> **What to work on**
Your reply should be a single number, the count of lines in the records that contain the string "energy".

··· Recorded information ···

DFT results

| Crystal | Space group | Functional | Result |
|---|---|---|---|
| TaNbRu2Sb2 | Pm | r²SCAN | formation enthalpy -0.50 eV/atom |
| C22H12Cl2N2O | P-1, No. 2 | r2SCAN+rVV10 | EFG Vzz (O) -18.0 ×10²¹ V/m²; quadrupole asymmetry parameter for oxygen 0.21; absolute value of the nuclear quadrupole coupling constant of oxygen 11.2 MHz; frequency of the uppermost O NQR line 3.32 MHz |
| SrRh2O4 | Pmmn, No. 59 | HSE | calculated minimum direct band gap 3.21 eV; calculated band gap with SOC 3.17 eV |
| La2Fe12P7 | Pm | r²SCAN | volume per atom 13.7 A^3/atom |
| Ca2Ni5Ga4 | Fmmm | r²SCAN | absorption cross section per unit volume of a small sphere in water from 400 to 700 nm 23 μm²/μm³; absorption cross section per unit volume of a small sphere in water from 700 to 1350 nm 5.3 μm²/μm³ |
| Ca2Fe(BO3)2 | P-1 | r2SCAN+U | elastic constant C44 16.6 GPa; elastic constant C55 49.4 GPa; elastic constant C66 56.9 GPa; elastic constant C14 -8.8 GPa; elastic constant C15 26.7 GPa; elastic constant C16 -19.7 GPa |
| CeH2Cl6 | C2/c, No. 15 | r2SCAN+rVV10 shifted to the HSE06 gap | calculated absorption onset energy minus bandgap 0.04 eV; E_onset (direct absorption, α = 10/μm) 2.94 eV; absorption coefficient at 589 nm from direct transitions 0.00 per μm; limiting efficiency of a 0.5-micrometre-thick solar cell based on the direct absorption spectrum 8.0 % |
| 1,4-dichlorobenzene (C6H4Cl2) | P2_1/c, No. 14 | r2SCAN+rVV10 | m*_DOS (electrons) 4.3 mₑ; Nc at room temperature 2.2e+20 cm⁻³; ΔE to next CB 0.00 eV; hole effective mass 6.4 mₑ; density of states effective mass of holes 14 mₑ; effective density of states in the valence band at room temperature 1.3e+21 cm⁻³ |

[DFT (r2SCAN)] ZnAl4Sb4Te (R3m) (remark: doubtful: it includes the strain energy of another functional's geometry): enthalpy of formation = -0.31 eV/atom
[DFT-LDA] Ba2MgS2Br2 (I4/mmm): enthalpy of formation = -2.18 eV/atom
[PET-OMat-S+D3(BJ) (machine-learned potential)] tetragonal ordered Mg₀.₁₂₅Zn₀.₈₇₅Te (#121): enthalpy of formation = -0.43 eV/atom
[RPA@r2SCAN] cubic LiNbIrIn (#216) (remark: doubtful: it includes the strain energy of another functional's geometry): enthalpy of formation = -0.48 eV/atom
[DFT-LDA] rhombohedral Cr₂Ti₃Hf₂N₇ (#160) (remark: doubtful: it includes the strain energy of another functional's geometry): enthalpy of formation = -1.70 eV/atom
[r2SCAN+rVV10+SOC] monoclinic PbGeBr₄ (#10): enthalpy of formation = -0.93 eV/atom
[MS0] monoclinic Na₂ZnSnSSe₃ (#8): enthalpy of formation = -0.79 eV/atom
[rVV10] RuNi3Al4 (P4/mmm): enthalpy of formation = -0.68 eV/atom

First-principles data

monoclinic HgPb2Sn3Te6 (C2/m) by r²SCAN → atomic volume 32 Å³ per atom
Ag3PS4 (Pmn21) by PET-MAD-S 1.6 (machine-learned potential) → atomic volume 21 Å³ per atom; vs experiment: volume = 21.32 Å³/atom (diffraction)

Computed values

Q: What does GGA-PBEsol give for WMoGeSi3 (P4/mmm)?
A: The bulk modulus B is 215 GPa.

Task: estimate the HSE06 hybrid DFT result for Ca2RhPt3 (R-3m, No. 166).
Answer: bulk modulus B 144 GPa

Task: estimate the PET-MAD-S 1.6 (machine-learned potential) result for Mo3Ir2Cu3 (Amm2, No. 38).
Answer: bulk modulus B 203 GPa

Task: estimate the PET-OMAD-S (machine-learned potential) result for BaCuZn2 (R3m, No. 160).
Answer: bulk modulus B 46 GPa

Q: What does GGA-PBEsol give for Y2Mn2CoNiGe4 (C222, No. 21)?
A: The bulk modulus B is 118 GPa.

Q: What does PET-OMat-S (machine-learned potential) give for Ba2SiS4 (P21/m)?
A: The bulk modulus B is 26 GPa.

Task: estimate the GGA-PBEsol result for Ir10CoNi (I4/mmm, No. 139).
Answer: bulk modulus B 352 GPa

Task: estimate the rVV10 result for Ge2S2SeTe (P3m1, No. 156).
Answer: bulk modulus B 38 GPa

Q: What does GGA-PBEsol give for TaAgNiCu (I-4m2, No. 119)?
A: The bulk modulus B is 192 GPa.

···

> **Exercise response**
4